FAQ atoi does it work like this (C)

Hi guys,
Does atoi work like this: it scans an array element by element 0=49 1=50 2=51 converts these ascii values 49 50 and 51 into there digit equivalents and add each one to an identifier/varriable.

Thanks learner(wanting to be a master).

[quzah]

No. It doesn't.

x = atoi( "32" );
printf("%d", x ); /* this prints 32 */

atoi( ) takes a string of numbers and translatest it directly into the integer value of the string, as shown above.

Quzah.

[QuestionC]

Okay, let's say this is the program...

Code:

#include <stdlib.h>
main ()
{
 char a[4];
 int i;
 
 a = {49, 50, 51, 0};
 // 49 = '1', 50 = '2', 51 = '3', 0 = '\0'
 // So a is the string "123"
 i = atoi (a)
 // Now i is the integer value 123
 return;
}

The 0 is very important, as atoi is meant for reading a 0 terminated character string.
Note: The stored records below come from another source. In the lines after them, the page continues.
Simulation summary

1. ZnCl2 on the fluorinated (111) surface of bixbyite In2O3 carrying 10.1 F atoms per nm², coverage 0.56 per nm², intact: r2SCAN+rVV10 (remark: one of several forms of this termination) d_min(Cl_ads-In_surf) 2.62 Å, d_min(Zn_ads-O_surf) 2.07 Å, d_min(Zn_ads-F_surf) 1.97 Å, maximum change in Zn–Cl bond length upon adsorption 0.167 Å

{"formula": "clean surface of InGaZnO4 in the amorphous phase", "case": "surface Ga atom (bonded to 3 O, and to Cl of the adsorbate; 1.1 Å below the adsorbate-free surface's top heavy atom) beside reacted SiHCl3 (split into Cl2HSi (on O and Zn) and Cl (on Ga)), surface concentration Γ = 0.86 nm⁻²", "xc": "r2SCAN on r2SCAN+rVV10 geometries", "remark": "one small patch, and a learned potential made the glass; other products may be lower", "net Bader charge of the gallium atom in the ground state [e]": 1.83, "Ga Bader charge (core-hole state, incl. hole charge) [e]": 2.20}
{"formula": "zinc-blende gallium monoarsenide", "case": "boron–hydrogen defect pair (B_Ga–H_i), charge +1, atom: Ga with 1 H at 1.92 Å and 3 As at 2.39 to 2.40 Å, 1.9 Å from the defect", "xc": "DFT-r2SCAN", "net Bader charge on Ga in the ground state [e]": 0.65, "defect-induced change in the Bader charge on gallium [e]": -0.02}
{"formula": "hexagonal gallium mononitride", "case": "tin–vacancy defect pair (Sn_Ga–V_N), defect charge of 0", "xc": "DFT-r2SCAN", "remark": "the vacancy's electrons may be shared out unevenly", "Bader charge of one Ga atom 3.9 Å from the defect center [e]": 1.61, "Bader charge of one N atom 3.9 Å from the defect center [e]": -1.61, "Bader charge of one Ga atom 4.1 Å from the defect center [e]": 1.61, "Bader charge of one Ga atom 5.5 Å from the defect center [e]": 1.62}
{"formula": "clean Cu(111)", "case": "Ga atom (bonded to Cl, and to 3 Cu of the surface) of intact adsorbed GaCl, surface concentration Γ = 1.14 nm⁻²", "xc": "r2SCAN on r2SCAN+rVV10 geometries", "net Bader charge of the gallium atom in the ground state [e]": 0.71, "Ga Bader charge (core-hole state, incl. hole charge) [e]": 0.58, "gain in QTAIM electron population of the adsorbate due to the core hole (exaggerates the charge transfer)": 1.09}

That is to say, if instead I used a[3] = {49, 50, 51}, then atoi(a) would have just kept reading for integer values in the memory past a[3] because it hadn't yet encounted the string terminator... '\0'.

Quote:

Originally posted by QuestionC
Okay, let's say this is the program...

Code:

#include <stdlib.h>
main ()
{
 char a[4];
 int i;
 
 a = {49, 50, 51, 0};
 // 49 = '1', 50 = '2', 51 = '3', 0 = '\0'
 // So a is the string "123"
 i = atoi (a)
 // Now i is the integer value 123
 return;
}

The 0 is very important, as atoi is meant for reading a 0 terminated character string. That is to say, if instead I used a[3] = {49, 50, 51}, then atoi(a) would have just kept reading for integer values in the memory past a[3] because it hadn't yet encounted the string terminator... '\0'.

a = {49, .....}???
you try to compile this?
probably not!
any way this is not the meaning of atoi(ascii to integer),

void main(void)
{
char *a;

a = "49";
printf("%d",atoi(a));
}


output:

49 press any key to continue...

[QuestionC]

Sorry, my post was intended to just get the spirit of atoi across as code, not as a program. Here's the code, fixed up to compile, and producting some output.

Code:

#include <stdlib.h>
main ()
{
 char a[4] = {49, 50, 51, 0};
 int i;
 
 printf ("a represented as a string is... %s\n", a);
 printf ("a represented as an int is... %d\n", a);

 // 49 = '1', 50 = '2', 51 = '3', 0 = '\0'
 // So a is the string "123"

 i = atoi (a);
 printf ("atoi(a) as an int is... %d\n", i);
 printf ("atoi(a) as a string is... %s\n", i);

 // Now i is the integer value 123
 return;
}

Looking at your code... well, here's the thing...

Code:

char *a = "49";

is equivalent (kinda) to

Code:

a[3] = {52, 57, 0};

and that's pretty much the difference between my code and yours. 52 is the ASCII value for '4', 57 is the ASCII value for '9', and 0 is the string terminator. Similarly

Code:

char a[4] = {49, 50, 51, 0};

is the same as

Code:

char * a = "123"

*Note to self... use atoi and pointer arithmatic to perform divisions in next ofuscated code contest*

[quzah]

> return;

Just to nit pick...you forgot to return a value!

Quzah.